> Source text

-*-

This is not the Green Lantern movie its fans have waited to see.  Positioned in what is deemed as the “safe zone” between the surprisingly stellar X-Men: First Class and the anticipated release of Captain America, the movie – directed by Martin Campbell (Casino Royal, The Mask of Zorro) should be able to hold its own on box office returns but it could have been and it should have been so much better than it currently is.  In what can only be described as a lite Michael Bay latte, Green Lantern suffers from being too familiar, too serious, and way too flat.

Special effects?  Check.

Actors?  Check.




Green Lantern, as a superhero, can be compared to Marvel’s Captain America as both are a product of 1940s American strong-jawed and equally strong-willed thought.  He’s a space-age hero; an intergalactic super cop but part of a larger army all sworn to protect their sector from the evil beings that crawl out of space and the final frontier.  His villains are simple-minded and aided by the color yellow.  Green Lantern, especially when Hal Jordan was introduced, was supposed to be a part of the burgeoning science fiction genre.  Unfortunately, this movie largely decides to jettison the simple fact of Americana and the series’ wider space opera aspects and presents its audience with a grounded hero, a pretty vapid heroine, and an under-developed villain all with pseudo-chic daddy issues.

-*-

> Required work
According to the Green Lantern review, what three things does the movie suffer from being? List them all.

> Given information
-*-

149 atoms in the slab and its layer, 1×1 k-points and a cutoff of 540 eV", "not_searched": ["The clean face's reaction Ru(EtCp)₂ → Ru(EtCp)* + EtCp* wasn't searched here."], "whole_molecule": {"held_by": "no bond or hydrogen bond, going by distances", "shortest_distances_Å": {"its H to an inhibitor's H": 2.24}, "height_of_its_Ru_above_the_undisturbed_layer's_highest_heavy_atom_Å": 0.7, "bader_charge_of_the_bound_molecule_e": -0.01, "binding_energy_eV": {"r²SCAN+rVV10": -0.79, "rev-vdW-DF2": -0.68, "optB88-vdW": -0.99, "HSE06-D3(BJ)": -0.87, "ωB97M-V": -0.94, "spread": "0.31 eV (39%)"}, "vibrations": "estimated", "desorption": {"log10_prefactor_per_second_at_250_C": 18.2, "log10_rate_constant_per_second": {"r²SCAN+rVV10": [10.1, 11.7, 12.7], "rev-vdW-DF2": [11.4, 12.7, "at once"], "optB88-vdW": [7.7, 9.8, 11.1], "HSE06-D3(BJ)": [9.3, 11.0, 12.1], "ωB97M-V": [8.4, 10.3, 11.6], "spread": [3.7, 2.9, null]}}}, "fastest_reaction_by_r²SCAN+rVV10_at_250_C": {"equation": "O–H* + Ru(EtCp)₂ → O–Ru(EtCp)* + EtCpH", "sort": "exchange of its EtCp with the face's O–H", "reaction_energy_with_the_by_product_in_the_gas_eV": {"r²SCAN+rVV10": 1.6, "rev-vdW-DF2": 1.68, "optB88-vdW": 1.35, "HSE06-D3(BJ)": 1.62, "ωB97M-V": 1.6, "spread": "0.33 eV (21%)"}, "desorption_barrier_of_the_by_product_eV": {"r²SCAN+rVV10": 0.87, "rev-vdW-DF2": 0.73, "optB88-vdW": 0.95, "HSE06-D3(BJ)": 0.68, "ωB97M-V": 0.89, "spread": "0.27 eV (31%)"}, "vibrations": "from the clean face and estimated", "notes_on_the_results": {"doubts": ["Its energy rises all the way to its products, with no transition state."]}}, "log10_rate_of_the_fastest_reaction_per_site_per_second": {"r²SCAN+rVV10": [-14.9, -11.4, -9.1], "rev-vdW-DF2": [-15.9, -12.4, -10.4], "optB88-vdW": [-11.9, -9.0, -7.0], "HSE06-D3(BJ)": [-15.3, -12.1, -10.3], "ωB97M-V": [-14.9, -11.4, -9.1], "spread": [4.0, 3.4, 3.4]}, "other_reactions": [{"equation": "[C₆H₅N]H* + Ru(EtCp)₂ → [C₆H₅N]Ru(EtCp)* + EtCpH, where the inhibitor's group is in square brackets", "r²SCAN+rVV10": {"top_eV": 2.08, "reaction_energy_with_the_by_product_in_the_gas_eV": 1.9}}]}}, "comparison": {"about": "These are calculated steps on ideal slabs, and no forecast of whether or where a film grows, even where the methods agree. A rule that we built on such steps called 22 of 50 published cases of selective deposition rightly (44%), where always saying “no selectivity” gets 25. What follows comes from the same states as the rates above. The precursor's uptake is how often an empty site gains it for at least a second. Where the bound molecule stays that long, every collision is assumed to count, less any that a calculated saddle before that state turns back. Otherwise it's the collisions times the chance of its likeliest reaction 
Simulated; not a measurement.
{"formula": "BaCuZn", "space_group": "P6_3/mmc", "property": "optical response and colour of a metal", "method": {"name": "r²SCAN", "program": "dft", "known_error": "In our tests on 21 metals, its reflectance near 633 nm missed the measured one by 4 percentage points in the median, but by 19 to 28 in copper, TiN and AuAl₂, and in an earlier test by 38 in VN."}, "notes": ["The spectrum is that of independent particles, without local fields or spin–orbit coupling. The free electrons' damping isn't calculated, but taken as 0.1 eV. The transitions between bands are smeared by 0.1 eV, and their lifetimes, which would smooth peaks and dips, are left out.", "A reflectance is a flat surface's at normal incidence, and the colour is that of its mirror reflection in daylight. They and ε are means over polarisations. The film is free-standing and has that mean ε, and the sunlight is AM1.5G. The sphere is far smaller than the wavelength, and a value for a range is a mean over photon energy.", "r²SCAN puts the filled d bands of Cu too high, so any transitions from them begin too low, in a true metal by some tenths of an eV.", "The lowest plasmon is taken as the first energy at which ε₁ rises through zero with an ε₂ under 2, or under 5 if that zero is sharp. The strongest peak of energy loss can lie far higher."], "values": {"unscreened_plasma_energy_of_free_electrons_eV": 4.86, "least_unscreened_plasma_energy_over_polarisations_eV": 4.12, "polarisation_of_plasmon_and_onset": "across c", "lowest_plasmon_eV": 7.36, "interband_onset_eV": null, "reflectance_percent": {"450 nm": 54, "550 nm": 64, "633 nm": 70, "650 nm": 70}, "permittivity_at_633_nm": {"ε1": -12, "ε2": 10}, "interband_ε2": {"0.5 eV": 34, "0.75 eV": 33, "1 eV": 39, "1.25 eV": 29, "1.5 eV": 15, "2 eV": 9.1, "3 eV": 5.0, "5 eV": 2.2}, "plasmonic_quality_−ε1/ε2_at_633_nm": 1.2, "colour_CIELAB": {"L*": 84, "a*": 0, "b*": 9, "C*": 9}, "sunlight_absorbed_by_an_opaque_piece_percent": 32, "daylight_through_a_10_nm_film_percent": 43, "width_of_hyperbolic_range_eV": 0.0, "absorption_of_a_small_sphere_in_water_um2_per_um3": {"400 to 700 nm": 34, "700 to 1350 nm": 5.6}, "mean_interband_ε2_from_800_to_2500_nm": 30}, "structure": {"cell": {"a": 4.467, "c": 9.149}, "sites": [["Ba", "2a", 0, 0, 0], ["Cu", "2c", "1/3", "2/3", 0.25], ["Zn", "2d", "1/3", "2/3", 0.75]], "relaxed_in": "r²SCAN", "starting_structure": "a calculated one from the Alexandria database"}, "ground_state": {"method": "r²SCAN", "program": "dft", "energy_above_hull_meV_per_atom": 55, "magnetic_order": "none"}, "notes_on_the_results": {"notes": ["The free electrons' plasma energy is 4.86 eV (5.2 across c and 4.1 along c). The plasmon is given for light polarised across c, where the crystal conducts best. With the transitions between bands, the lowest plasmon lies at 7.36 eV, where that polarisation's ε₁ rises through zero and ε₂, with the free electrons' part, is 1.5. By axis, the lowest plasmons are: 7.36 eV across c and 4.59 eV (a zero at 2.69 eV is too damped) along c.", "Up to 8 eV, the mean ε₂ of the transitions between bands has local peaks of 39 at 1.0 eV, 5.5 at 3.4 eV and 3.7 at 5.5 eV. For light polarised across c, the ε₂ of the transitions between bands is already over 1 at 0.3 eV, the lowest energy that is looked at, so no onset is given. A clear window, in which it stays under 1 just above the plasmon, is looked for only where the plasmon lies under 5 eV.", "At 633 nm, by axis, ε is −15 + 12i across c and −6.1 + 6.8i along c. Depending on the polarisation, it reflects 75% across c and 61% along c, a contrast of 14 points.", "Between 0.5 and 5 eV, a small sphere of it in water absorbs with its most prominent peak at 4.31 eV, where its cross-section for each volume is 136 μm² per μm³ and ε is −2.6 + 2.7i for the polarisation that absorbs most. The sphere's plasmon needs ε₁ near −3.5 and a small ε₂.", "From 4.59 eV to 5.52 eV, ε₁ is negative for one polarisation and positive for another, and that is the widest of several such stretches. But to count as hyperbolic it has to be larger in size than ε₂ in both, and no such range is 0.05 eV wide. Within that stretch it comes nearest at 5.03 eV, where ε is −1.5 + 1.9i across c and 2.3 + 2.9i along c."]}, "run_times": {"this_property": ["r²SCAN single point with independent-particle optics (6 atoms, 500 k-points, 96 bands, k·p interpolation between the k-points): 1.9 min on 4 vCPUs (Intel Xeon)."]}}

-*-

> Solved exercise
- too familiar
- too serious
- way too flat